Jordan Spieth now has a third Major to resume, after putting on a Woodsian (that’s a work now?) display on back nine at Royal Birkdale to win The Open Championship. He had a chance to hoist the Claret Jug a few years at St. Andrews, but a chip to the 18th green fell short and into the ‘Valley of Sin”, making his birdie attempt near impossible to make to join a playoff. That would have been his third straight Major that year, but it was not to be. Back to back Masters titles looked like a lock in 2016, until he rinsed two balls at the famous 12th at August National. Many golf observers and fans wondered in Spieth would overcome that. There certainly was a hangover from it, but it truly didn’t last long. In may of 2016, he won the Dean & Delluca Invitational. Although he wasn’t much of a factor at the The U.S. Open and Open Championship, he was a respectable T13 at the PGA Championship (the remaining Major to complete the career Grand Slam). That did not lead to rumblings that he was getting ready to make some changes, mainly his caddie Michael Greller. Spieth is a team guy, and stuck with his team because he knew he was close. He proved it with a win at Pebble Beach, a T11 at The Masters, two other top 5’s, and a thrilling hole-out playoff win at The Travelers. Its hard to believe he’s just 23 years old.

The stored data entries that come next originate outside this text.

the gas-phase dissociation SiCl2(SMe2)⁺ → SiCl(SMe2)⁺ + Cl; ωB97M-V//ωB97X-D3(BJ) (remark: not checked against measurements); dissociation energy at 0 K: 2.76 eV
an adatom of Bi on free-standing monolayer 1T-HfSe2; r2SCAN+rVV10 (remark: depends on the cell's size; the carrier is lower when delocalised; such values missed their lab check); (-/0) CTL above the VBM: 1.25 eV; (-/0) CTL below the CBM: -0.29 eV; vacuum-aligned ε(0/-1): -4.65 eV
SiO<sub>2</sub> (space group No. 152), α-quartz structure, in biaxial tension in (11-20), equal strains in the plane, free along its normal; r2SCAN meta-GGA (remark: past the first instability in r2SCAN); effective elastic constant of the slowest sound wave at a biaxial strain of 26%: -149.3 GPa
an isolated pair of neutral Ca and Sc atoms, lowest electronic state found, relative to the separate atoms; scalar-relativistic PBE0 (remark: not checked against measurements); potential energy of interaction with the atoms 1.1 Å apart: 58.29 eV; potential energy of interaction with the atoms 1.2 Å apart: 39.89 eV; potential energy of interaction with the atoms 1.3 Å apart: 27.45 eV; potential energy of interaction with the atoms 1.4 Å apart: 18.86 eV; potential energy of interaction with the atoms 1.5 Å apart: 12.94 eV; potential energy of interaction with the atoms 1.6 Å apart: 8.911 eV
Si(111) with a full monolayer of H in on-top sites, gain peak (mostly the Si-H stretch of SiH bonded to three Si; the lower in wavenumber of 2 such) in the infrared difference spectrum (after less before, reacting groups only, field normal to the surface, 20 cm-1 line width) of the step Si-H* + Hf(NEtMe)4 → Si-Hf(NEtMe)3* + HNEtMe, 1.2 nm² cell; r2SCAN+rVV10 (remark: not checked against measurements; this method's intensities are noisy on Si and Ge, and weak ones by twofold or more; the product may have lower forms); IR intensity increase ΔI per cell, as one line of the same peak height: 22 km/mol
a single Rh adatom at an A step (with a square microfacet) of Ru(0001); DFT (PBEsol); minimum Ru distance at the step's foot: 2.51 Å; Bader atomic charge at the step foot: -0.19 e; absolute value of the Hirshfeld magnetic moment at the step's foot: 0.00 μB
dangling bond of C3≡Si• type near the Al<sub>2</sub>O<sub>3</sub>/4H-SiC(0001) interface, 0.8 Å into the 4H-SiC from interface 1, the Si face, (0001), of 4H-SiC against Al2O3, total charge +1, reaction: Si-H + H in a bond of the channel → bare Si + H2; HISS (remark: one path at one site in one model; an end point may not be fully relaxed; more than one step, with one saddle converged; the path dips below its end; the same calculation in HSE06 missed its lab check); reverse activation energy: 0.53 eV
cyclo[C(CH2CH3)(Si)CHCHCHCH] adsorbed on Ni/Si-terminated NiSi(010) (axes b < a < c); optB88-vdW//rev-vdW-DF2 (remark: the same calculation in rev-vdW-DF2 missed its lab check); energy of formation from CH<sub>4</sub>(g), SiH<sub>4</sub>(g) and H<sub>2</sub>(g): 5.32 eV
wurtzite InN (space group No. 186), Ru interstitial; HSE06 + a hydrogenic model with r2SCAN's band mass (remark: an unsure finite-size correction; a lower state may be missing; less sure for a partly filled d or f shell; this method missed its lab check); (+/2+) CTL above the VBM: 0.66 eV; (+/2+) CTL below the CBM: 0.02 eV; (0/+) CTL above the VBM: 0.68 eV; (0/+) CTL below the CBM: 0.00 eV
reaction 3 [AlCl3]2(g) + 1/2 [ScI3]2(g) + 6 H2(g) → Al3Sc(s) + 3 AlCl2I(g) + 12 HCl(g); ωB97M-V with measured sublimation enthalpies and rev-vdW-DF2's formation energy of the solid (remark: this method missed its lab check); reaction enthalpy at 298 K: 16.60 eV
gaseous Rh(C5Me5), name: (pentamethylcyclopentadienyl)rhodium; ωB97M-V//ωB97X-D3(BJ) (remark: the singlet is spin-contaminated, so the true gap is probably about twice this); singlet–triplet splitting ΔE<sub>ST</sub> (singlet minus triplet, no ZPE): 0.23 eV
Ni(tmeda)Cl<sub>2</sub>* + AlH<sub>2</sub>* → Ni(tmeda)Cl* + AlH<sub>2</sub>Cl* on the Al/Ni-terminated NiAl(110) surface, tmeda: tetramethylethylenediamine; r2SCAN+rVV10//rev-vdW-DF2 (remark: this method puts whole depositions too far uphill); Δ<sub>r</sub>E for separately adsorbed species: -1.17 eV
Mo(110), with half a layer of O in threefold hollows (2×1), surface Mo atom (bonded to O and 10 Mo, and to C and O of the adsorbate; 1.1 Å below the adsorbate-free surface's top heavy atom; one of 2 alike) beside reacted Mo(CO)6 (split into C5MoO5 (on Mo and O) and CO (on Mo)), coverage 0.89 per nm²; PBEsol ΔSCF on r2SCAN+rVV10 geometries (remark: its lab check passed, but had no case like this; other products may be lower); Mo 3d5/2 core-level binding energy relative to E<sub>F</sub> (calibrated against one experimental peak): 228.04 eV; ΔE<sub>B</sub>(Mo 3d5/2) relative to the substrate line: 0.15 eV
pristine cobalt (0001) substrate, Si atom (in SiH; bonded to H, and to 3 Co of the surface) of reacted SiH2I2 (split into SiH (on Co), H (on Co) and 2 × I (on Co)), coverage 1.19 per nm²; r2SCAN on r2SCAN+rVV10 geometries (remark: other products may be lower); ground-state Bader charge of Si: 0.94 e; Bader charge on Si in the core-hole state, including the charge of the hole: -0.06 e; extra electrons in the adsorbate's Bader volumes with the core hole relative to the ground state (overestimate of charge transfer): 1.65
the gas-phase dissociative ionization e⁻ + CH2CHO → HCO⁺ + CH2 + 2 e⁻, parent molecule: vinoxy radical; B2GP-PLYP-D3(BJ)//ωB97X-D3(BJ) (remark: not checked against measurements); thermochemical reaction threshold ΔE(0 K): 12.31 eV
ruthenium incorporated at one Si lattice site 3.2 Å beneath the Mo<sub>3</sub>Si(110) surface (Si-terminated); rev-vdW-DF2 (remark: this method missed its lab check on pure metals); substitutional formation energy E<sub>form</sub> (Ru supplied by solid ruthenium, Si removed to solid silicon): 1.69 eV
acetylacetone (enol) adsorbed on hydroxylated monoclinic HfO2(-111), with 2.3 terminal OH, 2.3 bridging OH and 2.3 H2O per nm², coverage 0.76 per nm², intact; RPA+rSE@PBEsol//r2SCAN+rVV10 (remark: not checked against measurements; at best metastable, as a reacted form is lower in r2SCAN+rVV10); E<sub>slab</sub>+ads − E<sub>slab</sub> − E<sub>ads</sub>,free: -1.24 eV
Nb<sub>4</sub>N<sub>3</sub> (space group No. 139), vacancy-mediated Ru diffusion, on Nb's site, paired with a vacancy of Nb; r2SCAN meta-GGA; ruthenium Bader net charge in the minimum-energy state: 0.29 e; magnetic moment of Ru in the lowest-energy state: 0.0 μB; ground-state relaxation volume: -6.6 Å³; shortest Ru-N distance in the lowest-energy state: 2.12 Å
β-Si<sub>3</sub>N<sub>4</sub> (space group No. 176), C on the Si site complexed with Ti on the Si site, charge +1, C1 symmetry, local vibrational mode: the highest of 2, mainly a stretch of N-C; PBEsol at r2SCAN's lattice; vibrational frequency in the harmonic approximation: 1312 cm^-1
AlCl3 on a-Al2O3 with 7.2 F per nm², coverage 0.90 per nm², intact; rev-vdW-DF2//r2SCAN+rVV10 (remark: not checked against measurements; one small patch, and a learned potential made the glass; counts from the monomer, though the vapour can be largely dimers; the surface is metastable, as it has a lower form; a bond of the surface opens); E<sub>slab</sub>+ads − E<sub>slab</sub> − E<sub>ads</sub>,free: -1.74 eV
bilayer of GaSe-type Ga2SSe (Se-Ga-Ga-S from the bottom) on H-MoTe2 in AbA BccB stacking, sites lettered from the bottom, anions in capitals, strained to a common lattice; rev-vdW-DF2 (remark: not checked against measurements; sensitive to the choice of valence shells); vdW gap d<sub>vdW</sub> (atomic plane to atomic plane): 3.323 Å
amorphous In-Ga-Zn-O (In:Ga:Zn = 1:2:1), In atom (neighbours O at 2.09, 2.18, 2.20, 2.22 and 2.23 Å; nearest metal Ga at 3.26 Å; 2.3 Å from the defect) at an O vacancy (charge +1; the missing O was bonded to 2 In and 1 Ga; nearest metals Ga at 1.9 Å, In at 2.2 Å, In at 2.3 Å, Zn at 2.9 Å and In at 3.7 Å); LAK on r2SCAN geometries (remark: a learned potential made the glass; this form is never the stable one in HSE06); atomic s spin population ρ<sub>s</sub> in the PAW sphere: 0.005 electrons; p component of the local spin magnetization in the PAW sphere: 0.004 electrons; d-orbital spin population in the atom's PAW sphere: 0.005 electrons
cubic Y2O3 (space group Ia-3), interstitial H, charge 0, spin 1/2, about C3 symmetry, nucleus: H with 6 O at 2.43 to 2.51 Å and 4 Y at 2.44 to 2.48 Å, part of the defect and with the most spin; PBEsol on HSE06 geometries (remark: this charge is never the stable one); isotropic hyperfine constant a of the ¹H nucleus: 911 MHz; ¹H dipolar hyperfine coupling T (A∥ = a<sub>iso</sub> + 2T): 0.70 MHz; spin density integrated over the atom's Voronoi cell: 0.522 electrons
the reaction Ta(CH3O)* + H* → Ta* + CH3OH* on Al-terminated Al3Ta(110); harmonic transition-state theory on RPBE//rev-vdW-DF2 (remark: only an estimate, as no saddle converged); lg(k<sub>f</sub>/s⁻¹) at 200 °C, site-normalised, unit coverages: -10.7; lg(k<sub>f</sub>/s⁻¹) at 300 °C, site-normalised, unit coverages: -6.7; lg(k<sub>f</sub>/s⁻¹) at 400 °C, site-normalised, unit coverages: -3.8; log10 of the reverse rate constant in s⁻¹ at 300 °C, per site at unit coverages: 8.5
Ir–F bond scission in IrF* to give Ir* and F* on O-modified Ir(211) (11.0 O adatoms per nm²), 1.09 nm² cell; r2SCAN+rVV10//rev-vdW-DF2 (remark: the same calculation in rev-vdW-DF2 missed its lab check on clean surfaces' barriers; the layer rearranges into a higher form than its reference, and a lower one may exist; an adsorbed state may be short-lived; the barrier may be too high, as the path starts above the reactants' lowest state; the search may have missed a lower arrangement of the layer); reverse barrier height, E<sub>b</sub>,rev, from products at infinite separation on the surface: 0.30 eV
gas-phase reaction [Au(Me-amd)]2 → 2 Au(Me-amd), Me-amd: N,N'-dimethylacetamidinato; PBE0-D3(BJ) (remark: not checked against measurements); enthalpy of dissociation at 298 K: 468.2 kJ mol⁻¹; reaction entropy ΔS<sub>r</sub> (298 K, 1 bar): 225 J/(mol K)
HfO2 on GaN(0001), O atom (bonded to 1 Ga at 1.91 Å and 2 Hf at 2.08 to 2.19 Å; 1.0 Å into the amorphous HfO2 from the interface at the Ga face (0001) of GaN) in a stack; HSE06 hybrid DFT (remark: one small model of the interface); q<sub>IAO</sub>(O) in the ground state: -0.79 e
K atom dissolved interstitially in amorphous TiSi<sub>2</sub>O<sub>6</sub>, charge +1, Fermi level at mid-gap, mean over cells' lowest sites; r2SCAN+rVV10 on r2SCAN geometries (remark: not checked against measurements; a learned potential made the glass); solution energy with respect to elemental bulk K: -3.81 eV; insertion energy relative to an isolated K atom: -4.73 eV
a-InGaZnO<sub>4</sub>, Zn atom (neighbours O at 1.99, 1.99, 1.99 and 2.00 Å; nearest metal Zn at 2.81 Å; 4.59 Å from the defect) at an O vacancy (charge +1; the missing O was bonded to 1 In, 1 Ga and 2 Zn; nearest metals Ga at 1.9 Å, Zn at 2.3 Å, In at 2.4 Å, Zn at 2.4 Å and In at 3.6 Å); r2SCAN meta-GGA (remark: a learned potential made the glass; it may ionize in a larger cell; this form is never the stable one in HSE06); atomic s spin population ρ<sub>s</sub> in the PAW sphere: 0.004 electrons; p component of the local spin magnetization in the PAW sphere: 0.003 electrons; d-orbital spin population in the atom's PAW sphere: 0.001 electrons
*(CH<sub>3</sub>)<sub>3</sub>CN → *CH<sub>3</sub>C(CH<sub>3</sub>)CH<sub>3</sub> + *N on t-WSi<sub>2</sub>(112) (tetragonal phase, Si-terminated); rev-vdW-DF2 (remark: this method missed its lab check; the saddle is mainly another motion than the bond's breaking); E<sub>TS</sub> − E<sub>IS</sub>, with the adsorbed reactant as initial state: 1.47 eV
polar orthorhombic (Pca21) ZrO<sub>2</sub> with Gd on 6.25% of the cation sites and compensating vacancies on 1.56% of the O sites, (001) film at -1% biaxial strain, one quasi-random Zr30Gd2O63 cell, uniform polarization reversal with the polar and spacer layers swapping roles; DFT (PBEsol) (remark: the same calculation in r2SCAN+rVV10 missed its lab check; real films switch at far lower fields); intrinsic coercive field from the maximum slope of the switching path, forward: 5.3 MV/cm; intrinsic coercive field from the maximum slope of the switching path, backward: 4.7 MV/cm
slab model of the orthorhombic Pbcn Hf<sub>0.5</sub>Zr<sub>0.5</sub>O<sub>2</sub> (111) surface (free-standing, 3 cation layers), indexed on a 4.9 × 5.7 × 5.2 Å cell, Hf and Zr in alternate planes, bare; r2SCAN on r2SCAN+rVV10 geometries (remark: not checked against measurements; it may have no barrier to the lower form; only metastable); specific surface energy (mean of both faces): 1.4 J m⁻²; energy with respect to the bulk monoclinic (P21/c) phase: 806.0 meV per cation; abs. face-to-face vacuum-level offset: 0.09 eV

DFT results

W2Ru5Co (Amm2) by OFR2 (remark: doubtful: the average over energy may be far from the value at the Fermi level itself, and can even change the other way) → density of states within about 0.2 eV of the Fermi level 0.883 states/eV per atom
Zr4Pt2NiPd (Pm, monoclinic), +1.6% equibiaxial strain in (001), other strain components zero by HSE06 → density of states within about 0.2 eV of the Fermi level 0.509 states/eV per atom, energy relative to the unstrained cell 10.57 meV/atom, mean in-plane stress, positive in tension 5.541 GPa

DFT results

Crystal; Space group; System; Theory; Average DOS within approximately ±0.4 eV of the Fermi level [states/eV per atom]
Ta₃Si₅C₈; P3m1; nitrogen on the carbon site (NC) (site 3 of 8), with 12.5% nitrogen; DFT-LDA; 0.330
Simulation summary

Formula	Space group	Method	Calculated band gap [eV]
Cs6OI4	R-3c, rhombohedral	r2SCAN+D4	2.23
Computed values

compound & symmetry & case & functional & remark & surface energy γ [J/m^2] \\
\hline
AsCl$_{5}$(2 0 1) slab & #129 & - & r2SCAN+rVV10 & perhaps lowered by a distortion & 0.1 \\
SiB$_{5}$C(0 1 0) slab & #8 & - & r2SCAN & - & 3.7 \\
AuRb(20$\bar{2}$3) slab & #194 & - & r2SCAN & perhaps lowered by a distortion & 0.1 \\
CoLaSi$_{2}$(0 6 1) slab & #63 & - & r2SCAN & - & 1.4 \\
AsF5 & P63/mmc & (11-21) surface & r2SCAN+rVV10 & - & 0.1 \\
TcBa$_{2}$O$_{4}$(0 0 1) slab & #139 & - & r2SCAN & - & 0.5 \\
AlRuMnZr$_{3}$O(1 1 0) slab & #216 & - & r2SCAN & - & 2.0 \\
RaGeF$_{6}$(2 1 0) slab & #216 & - & r2SCAN & - & 0.4 \\
ReHgCl$_{6}$(0001) slab & #146 & - & r2SCAN+rVV10 & - & 0.1 \\
Os$_{2}$MgO$_{6}$(1 1 0) slab & #136 & - & r2SCAN & - & 1.4 \\
Mn2Fe2AlB4 & Immm & (121) surface & PBEsol & - & 2.4 \\
Sc2Ir5SnB2 & P4/mbm & (311) surface & r2SCAN & - & 1.9 \\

While we’re on Spieth, he is a killer on the course. You can see it in his eyes and the way he walks. Johnny Miller aptly pointed out on the NBC telecast that he’s only seen that in one other person, Tiger Woods in his day. While Spieth has a long way to go to really be compared to Tiger, Miller is right in the way Spieth gets himself fired up on the course, as he did after making a bizarre, yet impressive bogey on 14th. Holing the putt to keep the damage from a terrible tee shot and subsequent range visits for line of site drop, fired Spieth up to get back in it. It was great to watch. Most players would have struggled to get back in it, but Spieth is not most players.
Nice guys don’t finish last, but they do finish second. At least Matt Kuchar did at Royal Birkdale. Kuchar is nice, and was gracious to his friend Jordan Spieth on the victory, but I wanted Kuch to win. I think many golf fans did. He is one the best players yet to win a Major, and at 39 years old, time is not on his side.
Brandon Grace had a historic 3rd round, shooting a Major’s low score of 62. A friend and fellow golfer asked me if mattered that Royal Birkdale was a par 72 and not par 70. My answer is not in the least. A par 72 course has two more par 5’s and thus, two more birdie opportunities. I view them the same. I witnessed Jim Furyk shoot 58 last year at The Travelers Championship on a par 70 TPC River Highlands Course. The place was electric, and his finish was thrilling. Grace was in the zone, and it his 62 should be celebrated by all golf fans.